Jeffrey Osborne? The embarrassment of getting a name wrong
Barack Obama repeatedly called George Osborne "Jeffrey", it's reported. Newcastle United's new director of football Joe Kinnear was much mocked after he got the names of several players wrong. It's been a week of name muddles.
George Osborne is the youngest man to take up the post of Chancellor of the Exchequer since 1886.
Jeffrey Osborne is an R&B singer and songwriter who belted out On The Wings Of Love in 1982. He also drums.

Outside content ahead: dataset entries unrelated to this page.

Computed values

Experiment gives W2C (P-31m) a Young's modulus of 444 GPa (polycrystal, extrapolated to zero porosity from the density dependence). r2SCAN gives ε-Fe2N-type ditungsten carbide a shear modulus of 175 GPa and an E of 451 GPa.
r²SCAN+U gives SrCo2F6 (P-31m, trigonal) a formation energy per atom of -2.97 eV per atom.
Ag1 La2 Mg4 Pt1 (Amm2), (110) surface, 5.8 Å thick film
functional: r2SCAN
calculated band gap Eg: 0.00 eV

NaO (disodium peroxide) (Immm), (010) surface, 14.5 Å thick film
functional: r²SCAN+rVV10
calculated band gap Eg: 1.95 eV

Ca2 O8 Ti3 (C2/m), (110) surface, 15.7 Å thick film
functional: HISS
calculated band gap Eg: 5.24 eV

La1 O1 S1 (Cmce)
functional: LDA
calculated band gap Eg: 1.35 eV
experiment: band gap = 2.56 eV (powder, diffuse reflectance)

Ni2 Pt1 Zn3 Zr3 (P-62m)
functional: HISS
calculated band gap Eg: 0.00 eV

perovskite lanthanum yttriate
functional: r2SCAN
calculated band gap Eg: 5.06 eV

CrB-type YSi (Cmcm), (001) surface, 5.7 Å film
functional: LDA
calculated band gap Eg: 0.00 eV
experiment: bulk YSi (Cmcm): band gap = 0 eV (metallic, no gap)

Po (Pm-3m), (110) surface, 11.7 Å film
functional: HSE06
calculated band gap Eg: 0.00 eV
experiment: bulk Po (Pm-3m): band gap = 0 eV (metallic, no gap)

La4 Pd4 Sn1 Zn3 (Pm)
functional: PBEsol
calculated band gap Eg: 0.00 eV

Al5 Co2 Cu2 Ir1 (C2/m)
functional: MS1
calculated band gap Eg: 0.00 eV

Mn1 Rh1 Zr2, thin film exposing the (110) face, about 11 Å thick, with iron in place of the outermost manganese
functional: HSE12
calculated band gap Eg: 0.00 eV

SnS (P4/nmm), (001) surface, 11.5 Å film
functional: LDA
calculated band gap Eg: 0.93 eV
experiment: bulk SnS (Pnma): band gap = 1.07 eV

As2 In5 N3 (R-3m), (11-20) surface, 3.5 Å thick film
functional: r2SCAN
calculated band gap Eg: 0.69 eV

Cu1 O2 Pd1 (R-3m)
functional: optPBE-vdW
calculated band gap Eg: 0.00 eV

As1 Co1 Hf1 Zr1, thin film exposing the (100) face, thickness ≈ 10 Å, indices referred to the ordered cell
functional: HSE06
calculated band gap Eg: 0.00 eV

Rh1 Ta2 Zr2 (I4/mmm), (101) surface, 9.7 Å thick film
functional: HSE06
calculated band gap Eg: 0.00 eV

Hf4 Rh5 Sc1 (P4/mmm)
functional: r²SCAN+SOC
calculated band gap Eg: 0.00 eV

Co4 Ru1 Zr1 (F-43m)
functional: PBEsol
calculated band gap Eg: 0.00 eV

Au1 Ni1 Pd1 Ti1 (I-4m2), (100) surface, 11.5 Å thick film
functional: HSE06
calculated band gap Eg: 0.00 eV

MgZrCo (Cmcm)
functional: r²SCAN+rVV10
calculated band gap Eg: 0.00 eV

C2 La2 O1, thin film exposing the (010) face, thickness ≈ 9 Å, indices referred to the ordered cell
functional: BLYP
calculated band gap Eg: 0.00 eV

BaNiAuP (P4/nmm), (100) surface, 3.9 Å film
functional: HSE06
calculated band gap Eg: 0.64 eV

Pb2 Se1 Te1 (I4_1/amd), (100) surface, 12.6 Å thick film
functional: HISS+SOC
calculated band gap Eg: 1.08 eV
experiment: bulk PbSe0.5Te0.5 (alloy, Fm-3m): band gap = 0.3 eV (300 K, optical gap)

O1 S2 Yb2 (P2_1/c), (010) surface, 6.7 Å thick film
functional: HSE06
remark: 4f levels left out
calculated band gap Eg: 3.35 eV

Cu4 Ti1 (I4/m)
functional: OFR2
calculated band gap Eg: 0.00 eV

Mo1 S6 Te2 W2 Zr1 (Imm2)
functional: HSE06+D3(BJ)
calculated band gap Eg: 0.00 eV

Ag7 Al8 Ni1 (Pm-3m)
functional: HSE03
calculated band gap Eg: 0.00 eV

Rh5 Ru1 Y6 (Cmmm), (010) surface, 21.5 Å thick film
functional: HSE06
calculated band gap Eg: 0.00 eV

V3Mo (Immm)
functional: HSE06
calculated band gap Eg: 0.00 eV

I5 In4 Tl1 (Immm)
functional: HSE03
calculated band gap Eg: 1.81 eV

Cu1 Ge2 La2 Ni1 (P-6m2), (11-20) surface, 4.2 Å thick film
functional: PBEsol
calculated band gap Eg: 0.00 eV

Au5 Re1 (Amm2)
functional: HSE06
calculated band gap Eg: 0.00 eV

So it's rather unfortunate that the president of the United States should, reportedly, mix up the two at an important meeting. But it is an embarrassing scenario we've all been in. Not usually in the setting of the a major international summit, but in offices and parties and family dinners.

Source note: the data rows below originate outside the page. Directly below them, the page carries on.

Computed values

α-cristobalite SiO2(101) with 4.9 single silanols per nm², C atom (in C4H12NO3Si; bonded to 2 H, O and Si) of the adsorbed product of the step O-SiMe2(NMe2)* + O3 → O-SiMe(NMe2)(CH2-OOOH)* (earlier: SiMe2(NMe2)2 binds at O-H and loses NMe2 as HNMe2), coverage 0.61 per nm²; r2SCAN ΔSCF on r2SCAN+rVV10 geometries (remark: its lab check passed, but had no case like this; the product may have lower forms); core-level C 1s binding energy (from the vacuum level of the adsorbate-free surface, calibrated to one measured line): 291.57 eV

Computed values

1. Sc2N (I4_1/amd, #141): PBEsol formation energy from the elements -1.36 eV per atom
2. Hf2PdPt5 (I4/mmm): PBEsol formation energy from the elements -1.07 eV per atom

| crystal | space group | system | theory | remark | ¹⁷⁷Hf Fermi contact hyperfine interaction [MHz] | ¹⁷⁷Hf anisotropic hyperfine parameter b (A∥ = a + 2b) [MHz] |
|---|---|---|---|---|---|---|
| monoclinic HfO2 | P21/c | Al_Hf defect, charge +1, spin 1, about C1 symmetry, nucleus: Hf with 7 O at 2.03 to 2.25 Å, 2.25 Å from the atom with the most spin | DFT-HSE06 | a lower, rearranged state exists; the isotropic part lacks core polarization | -15.0 | -0.54 |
{"compound": "Ba2MgO3 (barium magnesium oxide)", "space_group": "Immm", "method": "hybrid DFT (HSE06)", "theoretical band gap Eg [eV]": 2.81}
{"compound": "Tl23CuMg4Cl32", "space_group": "Cmmm", "method": "HSEsol", "theoretical band gap Eg [eV]": 2.90}
{"compound": "Pt4Ag intermetallic", "space_group": "R-3m", "method": "DFT (r2SCAN)", "mass density [g/cm³]": 18.94, "decomposition energy (negative if stable) [meV atom⁻¹]": 24, "cohesive energy [eV per atom]": 5.13, "Fermi-level density of states [per eV per atom]": 1.24}
{"compound": "BaY2O4", "space_group": "Pnma", "method": "hybrid DFT (HSE06)", "V/N [Å³ per atom]": 15.5}
{"compound": "Bi2AsSe2", "space_group": "C2/m", "method": "r2SCAN+D4", "energy per unit area required to peel a layer from the bulk [meV/Å^2]": 33.4}
{"compound": "In24Al7SbN32", "space_group": "P1", "method": "r2SCANh", "V/N [Å³ per atom]": 14.2}
{"compound": "YAl3C3 (yttrium aluminum carbide)", "space_group": "P63/mmc", "method": "DFT (r2SCAN)", "E_f [eV per atom]": -0.43}
{"compound": "Th7Os3 intermetallic", "space_group": "P63mc", "method": "DFT (r2SCAN)", "shear modulus [GPa]": 27, "E [GPa]": 73}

Simulation summary

According to r2SCAN+rVV10, the aluminum bismuth antimonide Al2BiSb [I-42d] has a calculated min. direct gap of 1.09 eV.

At the HSE06 level, La3Bi2ThHO3 [Pmm2] shows a calculated min. direct gap of 0.20 eV, a crystal density of 8.53 g/cm3 and an energy above the convex hull of competing phases of 39 meV per atom.

At the HSE06 level, TlPb2Br5 [I4/mcm] shows a calculated min. direct gap of 3.77 eV.

According to HSEsol, MgSeO4 (magnesium selenate) [Cmcm] has a calculated min. direct gap of 5.62 eV, a crystal density of 3.89 g/cm3 and an energy above the convex hull of competing phases of -75 meV per atom.

At the HSE06 level, PtSiS3 [C2/m] shows a calculated min. direct gap of 2.84 eV.

According to r2SCAN+rVV10, the magnesium mercury zinc telluride Mg2HgZnTe4 [I-4] has a calculated min. direct gap of 1.74 eV.

According to HSE06, Sn3Ge4Si [I-42m] has a calculated min. direct gap of 0.53 eV.

At the HSE06 level, GaAlN2 [Pmc21] shows a calculated min. direct gap of 4.42 eV and a calculated electronic band gap E_g with SOC included of 4.41 eV.

At the HSE06 level, K6CdTl6Pb6 intermetallic [R-3] shows a calculated min. direct gap of 0.73 eV and a calculated electronic band gap E_g with SOC included of 0.45 eV.

According to HSE06, ThTiO4 [I41/a] has a calculated min. direct gap of 5.56 eV.

At the r2SCAN level, ScAlO3 [P63cm] shows a calculated min. direct gap of 5.28 eV.

At the HSE06 level, BaCu2GeTe4 [Ama2] shows a calculated min. direct gap of 0.47 eV.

By far the worst scenario comes when calling a girlfriend or boyfriend by the name of a previous inamorata (or inamorato).
It's a classic source of mirth in sitcoms. Trigger in Only Fools and Horses referring to Rodney as Dave being just one of many examples. People in multiple sibling families are used to being called by the names of any other member of the family of the same sex. Or perhaps the name of the family pet.
And some names just sound a bit like other names. The journalist who announced "astronaut Neil Young, first man to walk on moon, dies at age 82" probably wished they could burn out, or at least fade away, after making the gaffe.
Earlier this week, Joe Kinnear earned the derision of Newcastle fans and sports journalists as he reeled off a list of incorrect names in a radio interview with Talksport.
Striker Shola Ameobi became "Amamobi", winger Hatem Ben Arfa became both "Afra" and "Afri" but the club's star midfielder Yohan Cabaye got the worst of it as he was referred to as "Yohan Kebabs".
Kinnear has form. In 2009, during his previous stint at Newcastle, he referred to player Charles N'Zogbia as "insomnia". It was widely interpreted as a conscious jibe, although in light of this week's car-crash interview, it's harder to be sure.
The football players' union chief Gordon Taylor wasn't happy at the "insomnia" error.
"This is at best disrespectful and at worst deeply offensive, especially as insomnia is as difficult to pronounce as N'Zogbia," he noted at the time.
There was one man who could get away with getting a name wrong. That man was Sir Bobby Robson.
Again as Newcastle manager, he was reputed to repeatedly refer to mercurial French free kick specialist Laurent Robert as "Lauren Bacall" in training.
But his reputation as one of the true gentlemen of sport, loved everywhere from Porto to Eindhoven, prevented all but the gentlest of ribbing over his occasional bouts of momentary confusion.
While with England, legend has it, Sir Bobby greeted his captain, Bryan Robson, as "Bobby".
"I'm Bryan," the midfielder replied gently. "You're Bobby."